Modular and composable

Keras models are made by connecting configurable building blocks together, with few restrictions.

Easy to extend

Write custom building blocks to express new ideas for research. Create new layers, loss functions, and develop state-of-the-art models.

QKeras is being designed to extend the functionality of Keras using Keras' design principle, i.e. being user friendly, modular and extensible, adding to it being "minimally intrusive" of Keras native functionality.

In order to successfully quantize a model, users need to replace variable creating layers (Dense, Conv2D, etc) by their counterparts (QDense, QConv2D, etc), and any layers that perform math operations need to be quantized afterwards.

Layers Implemented in QKerasV3

The following matrix tracks multi-backend framework support for quantization-aware training (QAT) layers in qkerasV3.

Layer Name	TensorFlow	JAX	PyTorch	Implementation Notes & Constraints
`QDense`	✅	✅	✅
`QConv1D`	✅	✅	✅
`QConv2D`	✅	✅	✅
`QDepthwiseConv2D`	✅	✅	✅
`QSeparableConv1D`	✅	✅	✅
`QSeparableConv2D`	✅	✅	✅
`QMobileNetSeparableConv2D`	✅	✅	✅	MobileNet-specific; explicitly quantizes activation values immediately after the depthwise step.
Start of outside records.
With N12, we obtain for YScAlN3 (space group P3m1) a volume of 11.1 Å³/atom. Calculations on WTi2C3 (space group Cm) (in the WMo2C3 lattice) with r²SCAN yield a density of states within about 0.2 eV of the Fermi level of 0.519 states/eV per atom, a Drude plasma energy (mean over directions) of 2.400 eV and a resistivity times mean free path, ρλ (mean over directions) of 20.52 10⁻¹⁶ Ω m². Calculations on Li2SnGeSe2S2 (space group Cm) with r²SCAN yield an electron effective mass of 0.53 m_e. Calculations on AgGa3As2Se2 (space group P-4m2) (-1.2% biaxial strain in the (110) plane) with SCAN yield a calculated band gap of 0.23 eV. With GGA-PBEsol, we obtain for Ca3MgPSbI2 (space group Pm) a lowest optical phonon at the zone centre (negative if imaginary) of 50.42 cm⁻¹. Calculations on LaGaF6 (space group Fm-3m) with GGA-PBEsol yield a Poisson's ratio (Hill average) of 0.340. Calculations on CaLaS2 (space group R-3m) (in the CaYS2 lattice) with GGA-PBEsol yield a density of states within about 0.2 eV of the Fermi level of 0.340 states/eV per atom, a mean Fermi velocity of 6.319 10⁵ m/s, a Drude plasma energy (mean over directions) of 4.524 eV, a Drude plasma energy (in the basal plane) of 4.688 eV, a Drude plasma energy (along c) of 4.176 eV and a resistivity times mean free path, ρλ (mean over directions) of 17.02 10⁻¹⁶ Ω m². Calculations on Cu2HgSnSeTe3 (space group Cm) with GGA-PBEsol yield a density of states within about 0.2 eV of the Fermi level of 0.090 states/eV per atom, a shear modulus (Hill average) of 19.59 GPa, a Young's modulus (Hill average) of 52.41 GPa, a Poisson's ratio (Hill average) of 0.338, a longitudinal speed of sound in a polycrystal of 3.451 km/s and a transverse speed of sound in a polycrystal of 1.708 km/s.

Computed values

We ran r2SCAN on LiPd (No. 187) and found that its V/N is 13.7 Å3/atom. When it is measured, the volume is 13.85 Å³/atom (diffraction). When LaO9Ta3 (No. 62) is calculated with r2SCAN, the V/N is 12.2 Å3/atom. Experiment gives it a volume of 12.11 Å³/atom (diffraction). When AsCuSiTe (No. 160) is calculated with r²SCAN+rVV10, the V/N is 23.1 Å3/atom. When ZrTiC (C2/m) is calculated with r2SCAN, the V/N is 15.2 Å3/atom. When W15NiRu48 (Fmm2) is calculated with r2SCAN, the V/N is 14.0 Å3/atom. When Hf4N20NeY16 (No. 81) (spin polarization neglected) is calculated with r2SCAN, the V/N is 13.9 Å3/atom. We ran r²SCAN+rVV10 on Cu2Te3Y (No. 12) and found that its V/N is 25.8 Å3/atom. When Nb8O11Sr2 (No. 139) is calculated with PBEsol, the V/N is 13.0 Å3/atom. We ran r2SCAN on Ba16Hf7GeO32 (P4/mmm) and found that its V/N is 16.5 Å3/atom. When Ac3Rh2 (R-3c) is calculated with r2SCAN, the V/N is 33.0 Å3/atom. When AsCuPdSe2 (No. 36) is calculated with r²SCAN+rVV10, the V/N is 19.4 Å3/atom. We ran r²SCAN+rVV10 on Ge4Y2Zr3 (No. 62) and found that its V/N is 20.9 Å3/atom. When ZrRuAs (P-62m) is calculated with r²SCAN+rVV10, the V/N is 16.3 Å3/atom. When grossite Al4CaO7 is calculated with r2SCAN, the V/N is 12.4 Å3/atom. Experiment gives it a volume of 12.40 Å³/atom (diffraction). When GeNb16O32Sr7 (No. 8) is calculated with r²SCANh, the V/N is 13.2 Å3/atom. When Mn2Rh (No. 139) is calculated with r²SCAN+rVV10, the V/N is 13.9 Å3/atom. When HgIn2P4Sn (No. 121) is calculated with HSE06+D3, the V/N is 24.5 Å3/atom. When Al2CdSb2Te (No. 156) is calculated with r²SCAN+rVV10, the V/N is 30.8 Å3/atom. When MgO5V2 (No. 59) is calculated with r²SCAN+U, the V/N is 11.6 Å3/atom. When Cl4Li2Mg (No. 74) is calculated with r²SCAN+rVV10, the V/N is 19.8 Å3/atom. We ran r²SCAN+rVV10 on BaPt2In2 (I4/mmm) and found that its V/N is 23.9 Å3/atom. We ran r²SCAN+rVV10 on Tl4TeSe5 (I4/m) and found that its V/N is 27.3 Å3/atom. When MoN16Pa15 (No. 229) is calculated with r2SCAN, the V/N is 14.8 Å3/atom. When Al8In23P32Y (No. 111) is calculated with r²SCANh, the V/N is 24.3 Å3/atom.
DFT results

r²SCAN0 run on ScGaNb2O8 in P-1, +4.5% biaxial strain in the (010) plane finished: calculated bandgap = 5.4 eV
GGA-PBEsol run on Ba2FeTaO6 in P4/mmm, +0.8% biaxial strain in the (001) plane (remark: not the ground state) finished: calculated bandgap = 0.0 eV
Calculated properties

[PET-OMat corrected by r2SCAN+U, by classical dynamics] F4NdRb in R-3m, no. 166, element: F, temperature: 800, vacancies: 0 (remark: from a line fitted to a curved Arrhenius plot): activation energy of F's diffusion in the perfect crystal, in dynamics under a potential corrected by DFT = 0.45 eV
DFT results

Calculations on tellurium substituting for bismuth in Bi4Si3O12 [I-43d, #220] (substituted fraction x = 1/8) with r²SCAN (remark: doubtful: the result may have an error that comes from the set-up or the analysis) yield a maximum site-projected spin moment of 0.217 μ_B.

Calculated properties

Compound  Space group  System  Theory  Volume [Å³/atom]  experiment
CdCl2-type NiCl$_{2}$  -  -  vdW-DF-cx  19.3  volume = 20.31 Å³/atom (diffraction)
Ga$_{5}$P$_{2}$As$_{2}$Sb  Cm, monoclinic  -1.5% (001) biaxial strain  MACE-MPA-0 (machine-learned potential)  23.1  -
SnPbSSe  Pmm2, orthorhombic  -1.5% (001) biaxial strain  r²SCAN  27.1  -
Fe3Co2Pt  P-3m1  -  MACE-MPA-0 (machine-learned potential)  12.6  -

| formula | symmetry | system | functional | HSE06 donor ionization energy [eV] | HSE06 depth of the defect's deepest level from the nearer band edge [eV] |
|---|---|---|---|---|---|
| Mg₂Al₂Se₃S₂ | P-3m1 | manganese incorporated on the magnesium sublattice | the study of a defect in HSE06 (with r2SCAN+rVV10's lattice and size correction) | 2.23 | 0.21 |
Calculated properties

compound, system, theory, net IAO charge on the outer-sphere waters [e]
[GeCl(H2O)2]⁺ dissolved in water, "trigonal pyramid, spin singlet", ωB97M-V/SMD//B3LYP-D4 with 12 explicit outer waters, 0.45
[Hf(C4H3O6)(OH)3(H2O)]²⁻ in aqueous solution, "octahedral, singlet, ligand bound by 1 alcohol O and 1 carboxyl O, protonated at alcohol O; ligand, in any protonation state: L-tartrate", ωB97M-V/SMD//B3LYP-D4 with 12 explicit outer waters, -0.58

TODO: needs a test.
`QConv2DTranspose`	✅	✅	✅
`QActivation`	✅	✅	✅
`QAdaptiveActivation`	✅	✅	✅
`QAveragePooling2D`	✅	✅	⚠️	Combines `AveragePooling2D` with a `QActivation` layer. PyTorch lacks native asymmetric padding (`padding="same"`) for all shapes.
`QBatchNormalization` / `QConv2DBatchnorm`	⚠️	⚠️	⚠️	Experimental Stage: Stochastic activation functions often offset its regularization needs. JAX/Torch rely on Keras 3 epoch variable updates.
`QOctaveConv2D`	✅	⚠️	⚠️	Multi-frequency feature extraction relies on complex tensor splitting and slicing across backends. TODO: needs a test.
`QSimpleRNN` / `QSimpleRNNCell`	✅	✅	✅
`QLSTM` / `QLSTMCell`	✅	✅	✅
`QGRU` / `QGRUCell`	✅	✅	✅
`QBidirectional`	✅	✅	✅

Legend:

✅ Supported: Tested and functions smoothly natively across the backend via Keras 3.
⚠️ Partial / Experimental / Conditional: Functions, but exhibits structural constraints, layout edge cases, or relies on features currently in testing.

It is worth noting that not all functionality is safe at this time to be used with other high-level operations, such as with layer wrappers. For example, Bidirectional layer wrappers are used with RNNs. If this is required, we encourage users to use quantization functions invoked as strings instead of the actual functions as a way through this, but we may change that implementation in the future.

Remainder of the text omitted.